▶ PROVIDED PASSAGE
[Start of Attachment]

Here's the initial memory map:

Offset	Contains	Notes
0	lit call nop nop	Compiled by Naje
1	Pointer to main entry point	Compiled by Naje
2	Dictionary
3	Heap

Naje, the Nga assembler, compiles the initial instructions automatically. Muri does not, so provide this here.

i liju....
d -1

The two variables need to be declared next, so:

: Dictionary
r 9999

: Heap
d 1536

: Version
d 201802

Both of these are pointers. Dictionary points to the most recent dictionary entry. (See the Dictionary section at the end of this file.) Heap points to the next free memory address. This is hard coded to an address beyond the end of the Rx kernel. It'll be fine tuned as development progresses. See the Interpreter & Compiler section for more on this.

Nga Instruction Set

The core Nga instruction set consists of 27 instructions. Rx begins by assigning each to a separate function. These are not intended for direct use; in Rx the compiler will fetch the opcode values to use from these functions when compiling. Some of them will also be wrapped in normal functions later.

: _nop
d 0
i re......

[End of Attachment]

▶ QUESTIONS
(a) List everything that the "Contains" column of the initial memory map holds in the Rx kernel text, from offset 0 to offset 3.
(b) Use the Rx kernel text to answer these questions.
(i) What number follows "d" under ": Version"?
(ii) What does Heap point to?
(iii) How many instructions make up the core Nga instruction set?

▶ DATA TO EXAMINE
[Start of Attachment]

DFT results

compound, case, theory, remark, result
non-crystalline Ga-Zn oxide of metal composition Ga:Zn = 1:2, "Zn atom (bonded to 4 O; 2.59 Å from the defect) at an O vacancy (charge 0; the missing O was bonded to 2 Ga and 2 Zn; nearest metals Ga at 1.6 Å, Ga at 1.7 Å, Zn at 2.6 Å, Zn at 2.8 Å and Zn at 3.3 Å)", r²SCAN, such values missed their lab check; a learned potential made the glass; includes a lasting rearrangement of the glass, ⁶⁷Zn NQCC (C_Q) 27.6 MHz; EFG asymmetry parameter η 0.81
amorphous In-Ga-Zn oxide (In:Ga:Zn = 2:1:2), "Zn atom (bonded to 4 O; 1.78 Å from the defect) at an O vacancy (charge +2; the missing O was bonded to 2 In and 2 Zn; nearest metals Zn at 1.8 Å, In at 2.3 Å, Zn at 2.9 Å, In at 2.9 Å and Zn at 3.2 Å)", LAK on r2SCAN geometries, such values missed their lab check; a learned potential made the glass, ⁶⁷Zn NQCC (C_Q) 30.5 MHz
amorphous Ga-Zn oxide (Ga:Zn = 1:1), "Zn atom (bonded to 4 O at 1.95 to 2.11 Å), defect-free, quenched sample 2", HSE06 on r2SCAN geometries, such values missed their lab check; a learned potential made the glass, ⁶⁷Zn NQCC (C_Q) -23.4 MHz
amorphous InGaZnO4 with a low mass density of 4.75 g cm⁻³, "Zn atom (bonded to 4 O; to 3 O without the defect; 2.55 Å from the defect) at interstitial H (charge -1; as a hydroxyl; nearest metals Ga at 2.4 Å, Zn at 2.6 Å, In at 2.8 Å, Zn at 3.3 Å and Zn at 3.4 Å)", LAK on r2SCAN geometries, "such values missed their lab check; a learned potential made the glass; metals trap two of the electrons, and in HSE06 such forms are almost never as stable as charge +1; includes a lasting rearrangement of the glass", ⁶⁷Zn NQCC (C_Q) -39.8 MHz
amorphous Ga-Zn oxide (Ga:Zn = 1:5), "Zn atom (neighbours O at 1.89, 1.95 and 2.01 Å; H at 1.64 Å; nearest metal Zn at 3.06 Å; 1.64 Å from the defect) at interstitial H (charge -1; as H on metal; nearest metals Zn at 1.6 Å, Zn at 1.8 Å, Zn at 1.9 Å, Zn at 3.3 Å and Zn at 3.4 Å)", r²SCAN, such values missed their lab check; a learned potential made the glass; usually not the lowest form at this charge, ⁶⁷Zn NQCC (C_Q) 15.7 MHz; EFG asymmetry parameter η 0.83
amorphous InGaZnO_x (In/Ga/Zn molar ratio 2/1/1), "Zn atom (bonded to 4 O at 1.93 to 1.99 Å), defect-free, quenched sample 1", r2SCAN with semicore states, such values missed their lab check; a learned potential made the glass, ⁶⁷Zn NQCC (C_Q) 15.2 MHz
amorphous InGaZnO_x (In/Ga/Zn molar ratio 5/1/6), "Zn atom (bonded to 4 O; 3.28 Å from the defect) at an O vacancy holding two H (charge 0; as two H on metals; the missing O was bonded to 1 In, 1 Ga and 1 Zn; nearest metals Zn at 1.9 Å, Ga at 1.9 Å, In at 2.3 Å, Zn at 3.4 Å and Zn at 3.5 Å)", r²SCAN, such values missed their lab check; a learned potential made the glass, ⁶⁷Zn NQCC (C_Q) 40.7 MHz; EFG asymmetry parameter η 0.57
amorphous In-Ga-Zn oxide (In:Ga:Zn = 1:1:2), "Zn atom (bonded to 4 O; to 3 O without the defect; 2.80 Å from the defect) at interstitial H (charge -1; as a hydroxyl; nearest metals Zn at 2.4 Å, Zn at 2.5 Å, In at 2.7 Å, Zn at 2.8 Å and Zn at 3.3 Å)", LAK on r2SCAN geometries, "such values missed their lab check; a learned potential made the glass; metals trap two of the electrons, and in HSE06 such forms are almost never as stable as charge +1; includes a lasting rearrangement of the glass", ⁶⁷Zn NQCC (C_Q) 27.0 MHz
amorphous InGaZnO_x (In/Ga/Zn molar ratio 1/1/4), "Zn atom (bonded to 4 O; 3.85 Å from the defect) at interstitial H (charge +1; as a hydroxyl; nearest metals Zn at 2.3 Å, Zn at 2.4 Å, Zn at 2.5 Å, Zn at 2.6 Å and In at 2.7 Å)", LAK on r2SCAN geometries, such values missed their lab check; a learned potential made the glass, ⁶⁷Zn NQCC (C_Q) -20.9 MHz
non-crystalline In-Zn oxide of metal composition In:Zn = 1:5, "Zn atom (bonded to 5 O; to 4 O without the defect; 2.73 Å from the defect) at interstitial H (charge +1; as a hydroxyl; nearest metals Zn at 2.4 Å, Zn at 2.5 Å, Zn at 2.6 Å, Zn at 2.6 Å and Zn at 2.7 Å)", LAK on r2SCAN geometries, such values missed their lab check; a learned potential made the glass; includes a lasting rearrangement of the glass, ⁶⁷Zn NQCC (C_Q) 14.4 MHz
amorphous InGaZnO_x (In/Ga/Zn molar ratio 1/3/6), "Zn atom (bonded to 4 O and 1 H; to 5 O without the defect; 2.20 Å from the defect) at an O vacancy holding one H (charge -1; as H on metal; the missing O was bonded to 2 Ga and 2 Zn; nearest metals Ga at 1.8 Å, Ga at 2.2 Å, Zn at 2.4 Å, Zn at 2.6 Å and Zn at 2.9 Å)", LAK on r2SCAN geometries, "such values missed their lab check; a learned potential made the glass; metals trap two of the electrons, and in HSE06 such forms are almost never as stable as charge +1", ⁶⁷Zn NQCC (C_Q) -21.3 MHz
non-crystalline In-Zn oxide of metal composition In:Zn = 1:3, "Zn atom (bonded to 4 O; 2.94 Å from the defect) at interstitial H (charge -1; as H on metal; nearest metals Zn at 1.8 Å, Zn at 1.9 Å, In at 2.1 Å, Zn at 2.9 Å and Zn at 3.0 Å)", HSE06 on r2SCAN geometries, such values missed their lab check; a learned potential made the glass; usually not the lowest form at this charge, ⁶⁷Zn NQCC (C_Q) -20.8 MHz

[End of Attachment]
[Start of Attachment]

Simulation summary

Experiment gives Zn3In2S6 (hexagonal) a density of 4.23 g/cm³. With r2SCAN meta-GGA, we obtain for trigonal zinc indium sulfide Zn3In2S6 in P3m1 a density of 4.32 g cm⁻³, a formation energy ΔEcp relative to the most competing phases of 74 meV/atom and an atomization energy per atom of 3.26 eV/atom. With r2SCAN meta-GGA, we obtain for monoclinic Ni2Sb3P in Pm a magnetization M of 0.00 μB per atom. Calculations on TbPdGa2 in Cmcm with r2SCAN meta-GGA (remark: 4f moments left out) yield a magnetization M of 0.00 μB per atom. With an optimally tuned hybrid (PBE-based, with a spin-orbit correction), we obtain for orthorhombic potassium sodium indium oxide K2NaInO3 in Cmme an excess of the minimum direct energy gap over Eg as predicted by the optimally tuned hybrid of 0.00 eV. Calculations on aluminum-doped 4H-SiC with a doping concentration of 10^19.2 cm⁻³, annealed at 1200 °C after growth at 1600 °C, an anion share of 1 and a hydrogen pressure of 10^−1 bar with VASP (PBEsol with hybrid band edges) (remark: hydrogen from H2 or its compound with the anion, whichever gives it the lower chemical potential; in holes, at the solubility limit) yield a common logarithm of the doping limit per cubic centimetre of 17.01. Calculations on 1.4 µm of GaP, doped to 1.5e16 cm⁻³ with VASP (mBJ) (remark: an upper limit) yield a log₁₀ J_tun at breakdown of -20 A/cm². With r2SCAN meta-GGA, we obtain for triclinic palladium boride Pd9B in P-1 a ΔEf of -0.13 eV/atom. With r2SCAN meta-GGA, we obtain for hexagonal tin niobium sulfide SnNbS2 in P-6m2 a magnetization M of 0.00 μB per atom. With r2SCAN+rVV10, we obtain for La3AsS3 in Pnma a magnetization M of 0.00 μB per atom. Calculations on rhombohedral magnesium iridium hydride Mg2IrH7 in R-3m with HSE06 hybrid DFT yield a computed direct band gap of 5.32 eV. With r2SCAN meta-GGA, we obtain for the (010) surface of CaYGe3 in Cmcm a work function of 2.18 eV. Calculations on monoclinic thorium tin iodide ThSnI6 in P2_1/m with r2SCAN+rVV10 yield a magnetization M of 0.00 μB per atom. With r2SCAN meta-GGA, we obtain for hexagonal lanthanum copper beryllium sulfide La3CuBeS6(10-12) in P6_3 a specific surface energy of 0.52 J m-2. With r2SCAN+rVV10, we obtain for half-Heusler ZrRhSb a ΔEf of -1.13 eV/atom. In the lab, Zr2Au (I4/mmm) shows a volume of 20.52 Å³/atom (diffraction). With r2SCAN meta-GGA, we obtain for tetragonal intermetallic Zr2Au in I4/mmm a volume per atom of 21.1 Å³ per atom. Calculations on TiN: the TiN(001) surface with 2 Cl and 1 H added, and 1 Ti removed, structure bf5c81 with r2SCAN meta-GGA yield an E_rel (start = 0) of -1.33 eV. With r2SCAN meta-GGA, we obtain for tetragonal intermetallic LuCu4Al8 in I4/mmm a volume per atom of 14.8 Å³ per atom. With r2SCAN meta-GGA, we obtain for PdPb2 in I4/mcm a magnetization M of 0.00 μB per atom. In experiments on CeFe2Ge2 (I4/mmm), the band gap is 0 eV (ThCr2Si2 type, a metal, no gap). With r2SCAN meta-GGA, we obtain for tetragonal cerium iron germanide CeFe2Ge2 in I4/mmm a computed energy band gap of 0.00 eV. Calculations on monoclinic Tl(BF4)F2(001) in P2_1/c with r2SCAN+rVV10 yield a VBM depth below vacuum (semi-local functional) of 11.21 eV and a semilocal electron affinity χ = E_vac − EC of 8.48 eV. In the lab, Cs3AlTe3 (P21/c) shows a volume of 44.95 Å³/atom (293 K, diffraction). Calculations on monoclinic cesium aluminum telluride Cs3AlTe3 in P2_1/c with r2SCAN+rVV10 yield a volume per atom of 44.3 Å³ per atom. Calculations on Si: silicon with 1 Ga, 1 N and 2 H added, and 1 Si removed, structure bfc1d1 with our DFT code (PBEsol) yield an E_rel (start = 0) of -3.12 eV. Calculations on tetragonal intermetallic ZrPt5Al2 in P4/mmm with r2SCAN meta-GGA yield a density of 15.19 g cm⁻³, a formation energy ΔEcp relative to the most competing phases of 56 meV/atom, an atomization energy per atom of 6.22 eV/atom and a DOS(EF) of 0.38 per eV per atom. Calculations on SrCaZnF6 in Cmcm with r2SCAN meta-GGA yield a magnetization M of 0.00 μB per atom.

[End of Attachment]

▶ SOLUTIONS TO THE PROBLEMS
(a)
- lit call nop nop
- Pointer to main entry point
- Dictionary
- Heap

(b)
(i) 201802
(ii) The next free memory address
(iii) 27